* _Instructions for the task_
According to the LEMON heap concept header, what is the template parameter IM?

* _Source passage_
.....

RhodeCode

/* -*- mode: C++; indent-tabs-mode: nil; -*-
 *
 * This file is a part of LEMON, a generic C++ optimization library.
 *
 * Copyright (C) 2003-2009
 * Egervary Jeno Kombinatorikus Optimalizalasi Kutatocsoport
 * (Egervary Research Group on Combinatorial Optimization, EGRES).
 *
 * Permission to use, modify and distribute this software is granted
 * provided that this copyright notice appears in all copies. For
 * precise terms see the accompanying LICENSE file.
 *
 * This software is provided "AS IS" with no warranty of any kind,
 * express or implied, and with no claim as to its suitability for any
 * purpose.
 *
 */

#ifndef LEMON_CONCEPTS_HEAP_H
#define LEMON_CONCEPTS_HEAP_H

///\ingroup concept
///\file
///\brief The concept of heaps.

#include <lemon/core.h>
#include <lemon/concept_check.h>

namespace lemon {

  namespace concepts {

    /// \addtogroup concept
    /// @{

    /// \brief The heap concept.
    ///
    /// This concept class describes the main interface of heaps.
    /// The various \ref heaps "heap structures" are efficient
    /// implementations of the abstract data type \e priority \e queue.
    /// They store items with specified values called \e priorities
    /// in such a way that finding and removing the item with minimum
    /// priority are efficient. The basic operations are adding and
    /// erasing items, changing the priority of an item, etc.
    ///
    /// Heaps are crucial in several algorithms, such as Dijkstra and Prim.
    /// Any class that conforms to this concept can be used easily in such
    /// algorithms.
    ///
    /// \tparam PR Type of the priorities of the items.
    /// \tparam IM A read-writable item map with \c int values, used
    /// internally to handle the cross references.

.....

* _Source material_
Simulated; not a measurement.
{"formula": "CsBa2Nb3O10", "space_group": "P4/mmm", "property": "phonon spectrum", "method": {"name": "harmonic phonons by finite displacements in r²SCAN", "program": "Our DFT code for the forces and phonopy 4.13 for the interpolation, with our own scripts for the force constants and sums", "known_error": "In our tests of r²SCAN, 11 of 136 crystals with a measured structure had an imaginary mode, and in 7 crystals whose lowest mode was at 20i to 73i cm⁻¹, VASP's lay within 9 cm⁻¹ of it."}, "notes": ["The force constants are from frozen waves at 8 distinct wavevectors, on a superlattice that is at least 11 Å across.", "The LO–TO splitting is from Born charges and ε∞ found by perturbation theory in our DFT code with r²SCAN.", "The zone's boundary is listed only where a wave doubles the cell.", "The dispersion's lines are in the reciprocal axes of the conventional cell, and run from Γ up to the wave that doubles the primitive cell. A point with * is interpolated, which is least sure for the lowest branches, and can make a real mode imaginary. At ζ = 0 the longitudinal modes have their shift for that direction.", "A negative frequency is an imaginary one.", "The remaining notes are on the crystal's structure and ground state.", "The gap in r²SCAN is typically 20 to 30% too narrow, by our tests."], "caution": "Some of these results are doubtful; see the notes after them.", "structure": {"cell": {"a": 3.977, "c": 15.78}, "sites": [["Cs", "1a", 0, 0, 0], ["Ba", "2g", 0, 0, 0.3566], ["Nb", "1d", 0.5, 0.5, 0.5], ["Nb", "2h", 0.5, 0.5, 0.2101], ["O", "2e", 0, 0.5, 0.5], ["O", "2h", 0.5, 0.5, 0.0991], ["O", "2h", 0.5, 0.5, 0.3755], ["O", "4i", 0, 0.5, 0.2349]], "relaxed_in": "r²SCAN", "starting_structure": "a measured one from the Crystallography Open Database"}, "values": {"has_imaginary_modes": true, "most_imaginary_frequency_cm-1": -59, "most_imaginary_at": "A", "highest_frequency_cm-1": 951, "optical_frequencies_at_gamma_cm-1": [44, 44, 50, 59, 59, 60, 60, 84, 102, 102, 110, 110, 125, 127, 127, 158, 167, 183, 183, 184, 184, 237, 237, 237, 237, 246, 246, 279, 298, 302, 319, 319, 403, 425, 454, 482, 482, 483, 483, 553, 553, 592, 659, 904, 951], "frequencies_at_zone_boundary_cm-1": {"A": [-59, 36, 73, 73, 110, 113, 117, 117, 122, 122, 130, 130, 147, 147, 158, 166, 177, 177, 183, 183, 225, 256, 256, 339, 339, 344, 344, 353, 353, 354, 354, 393, 393, 412, 417, 417, 434, 434, 451, 454, 477, 527, 574, 752, 768, 886, 894, 900], "M": [-59, 36, 73, 73, 110, 113, 117, 117, 122, 122, 130, 130, 147, 147, 153, 172, 177, 177, 183, 183, 225, 256, 256, 339, 339, 344, 344, 353, 353, 354, 354, 393, 393, 412, 417, 417, 434, 434, 451, 454, 476, 527, 574, 752, 768, 887, 893, 901], "Z": [18, 18, 34, 36, 36, 51, 59, 59, 63, 63, 93, 102, 102, 110, 110, 125, 127, 127, 157, 177, 183, 183, 184, 184, 236, 236, 237, 237, 246, 246, 279, 297, 302, 319, 319, 421, 453, 454, 482, 482, 483, 483, 553, 553, 659, 683, 947, 951], "X": [38, 40, 78, 79, 84, 86, 89, 98, 98, 101, 102, 109, 138, 141, 159, 168, 169, 190, 224, 226, 232, 242, 265, 279, 292, 296, 324, 325, 341, 344, 345, 346, 358, 364, 403, 409, 425, 429, 467, 472, 490, 531, 543, 703, 713, 839, 886, 898], "R": [38, 40, 76, 78, 84, 86, 95, 95, 101, 101, 102, 102, 142, 145, 158, 159, 168, 196, 220, 232, 232, 240, 265, 281, 287, 296, 324, 325, 341, 345, 346, 349, 358, 360, 405, 408, 425, 429, 467, 472, 491, 531, 542, 703, 713, 839, 886, 898]}, "dispersion_cm-1": {"(ζ, 0, 0)": {"ζ = 0": [0, 0, 0, 44, 44, 50, 59, 59, 60, 82, 84, 102, 110, 110, 125, 127, 127, 149, 158, 167, 183, 183, 184, 235, 237, 237, 237, 245, 246, 279, 297, 302, 319, 319, 403, 407, 425, 454, 482, 483, 483, 520, 553, 592, 659, 741, 904, 951], "ζ = 1/12*": [-18, 26, 40, 40, 42, 46, 65, 71, 72, 73, 107, 111, 111, 118, 129, 131, 136, 157, 163, 184, 193, 193, 235, 237, 237, 238, 239, 244, 248, 273, 298, 302, 320, 331, 397, 405, 424, 450, 481, 482, 504, 530, 554, 593, 663, 754, 902, 945], "ζ = 1/4*": [38, 40, 56, 59, 70, 72, 75, 83, 93, 109, 112, 121, 137, 148, 150, 159, 167, 187, 198, 226, 227, 231, 236, 246, 257, 262, 263, 275, 301, 310, 324, 326, 327, 353, 381, 394, 439, 453, 469, 469, 528, 547, 552, 652, 697, 809, 892, 919], "ζ = 1/2": [38, 40, 78, 79, 84, 86, 89, 98, 98, 101, 102, 109, 138, 141, 159, 168, 169, 190, 224, 226, 232, 242, 265, 279, 292, 296, 324, 325, 341, 344, 345, 346, 358, 364, 403, 409, 425, 429, 467, 472, 490, 531, 543, 703, 713, 839, 886, 898]}, "(ζ, ζ, 0)": {"ζ = 0": [0, 0, 0, 44, 44, 50, 59, 59, 60, 82, 84, 102, 110, 110, 125, 127, 127, 149, 158, 167, 183, 183, 184, 235, 237, 237, 237, 245, 246, 279, 297, 302, 319, 319, 403, 407, 425, 454, 482, 483, 483, 520, 553, 592, 659, 741, 904, 951], "ζ = 1/4": [40, 59, 63, 81, 86, 92, 97, 102, 110, 128, 142, 146, 147, 153, 154, 175, 181, 206, 222, 225, 232, 239, 256, 261, 267, 278, 288, 294, 311, 326, 329, 335, 343, 385, 403, 405, 441, 448, 462, 463, 512, 544, 576, 707, 733, 843, 890, 908], "ζ = 1/2": [-59, 36, 73, 73, 110, 113, 117, 117, 122, 122, 130, 130, 147, 147, 153, 172, 177, 177, 183, 183, 225, 256, 256, 339, 339, 344, 344, 353, 353, 354, 354, 393, 393, 412, 417, 417, 434, 434, 451, 454, 476, 527, 574, 752, 768, 887, 893, 901]}, "(0, 0, ζ)": {"ζ = 0": [0, 0, 0, 44, 44, 59, 59, 60, 60, 72, 84, 102, 102, 110, 110, 125, 127, 127, 158, 177, 183, 183, 184, 184, 237, 237, 237, 237, 246, 246, 279, 297, 302, 319, 319, 421, 453, 454, 482, 482, 483, 483, 553, 553, 659, 683, 947, 951], "ζ = 1/4*": [12, 12, 21, 40, 40, 59, 59, 62, 62, 62, 89, 102, 102, 110, 110, 125, 127, 127, 157, 177, 183, 183, 184, 184, 237, 237, 237, 237, 246, 246, 279, 297, 302, 319, 319, 421, 453, 454, 482, 482, 483, 483, 553, 553, 659, 683, 947, 951], "ζ = 1/2": [18, 18, 34, 36, 36, 51, 59, 59, 63, 63, 93, 102, 102, 110, 110, 125, 127, 127, 157, 177, 183, 183, 184, 184, 236, 236, 237, 237, 246, 246, 279, 297, 302, 319, 319, 421, 453, 454, 482, 482, 483, 483, 553, 553, 659, 683, 947, 951]}}, "density_of_states": {"bin_width_cm-1": 50, "percent_of_modes": [4, 10, 15, 9, 10, 8, 11, 5, 7, 5, 4, 2, 0, 1, 2, 1, 1, 3, 2, 0], "percent_imaginary": 0.1}, "mean_frequency_cm-1": null, "zero_point_energy_meV_per_atom": null, "vibrational_entropy_J_per_K_mol_atoms": null, "isochoric_heat_capacity_J_per_K_mol_atoms": null}, "ground_state": {"method": "r²SCAN", "program": "our DFT code", "energy_above_hull_meV_per_atom": 0, "magnetic_order": "none"}, "notes_on_the_results": {"notes": ["There are imaginary modes at 2 of the 8 wavevectors that were calculated. The lowest calculated mode is 59i cm⁻¹ at A. It has 100% of its kinetic energy on O, and moves the atoms mostly perpendicular to c. O moves furthest. So the crystal would distort at 0 K, unless zero-point motion prevents it. Heat can make such a structure stable, which harmonic phonons can't show.", "The optical frequencies at Γ are without the shift of the longitudinal modes, which takes none above the highest.", "The sums over the modes don't count as values, since they need every mode to be real. With every imaginary mode, which is 0.1% of all, taken as a real one of the same size, the sums over the zone give a mean frequency of 311 cm⁻¹, a zero-point energy of 57.8 meV per atom, and at 298 K an entropy of 24.4 and a heat capacity of 20.1 J/(K·mol of atoms)."]}, "run_times": {"this_property": ["Our DFT code, r²SCAN single point (16 atoms, 128 k-points): 22 s on 4 vCPUs (AMD EPYC).", "Our DFT code, r²SCAN single point, 66 runs: from 8 s (16 atoms, 128 k-points) to 81 s (64 atoms, 32 k-points) on 16 vCPUs, summing to 32 min.", "Our DFT code, r²SCAN DFPT permittivity and Born charges with their ground state (16 atoms, 64 k-points, further k-points of its own for the field's response): 18 s on 16 vCPUs (AMD EPYC).", "phonopy, phonon spectrum and thermal properties from given force constants (16 atoms): 3 s on 4 vCPUs (AMD EPYC).", "phonopy, phonon density of states from given force constants (16 atoms): 2 s on 4 vCPUs (AMD EPYC).", "phonopy, phonon dispersion from given force constants (16 atoms): 1 s on 4 vCPUs (Intel Xeon).", "Together these used 8.5 vCPU-hours."]}}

.....

* _Output_
A read-writable item map with int values, used internally to handle the cross references.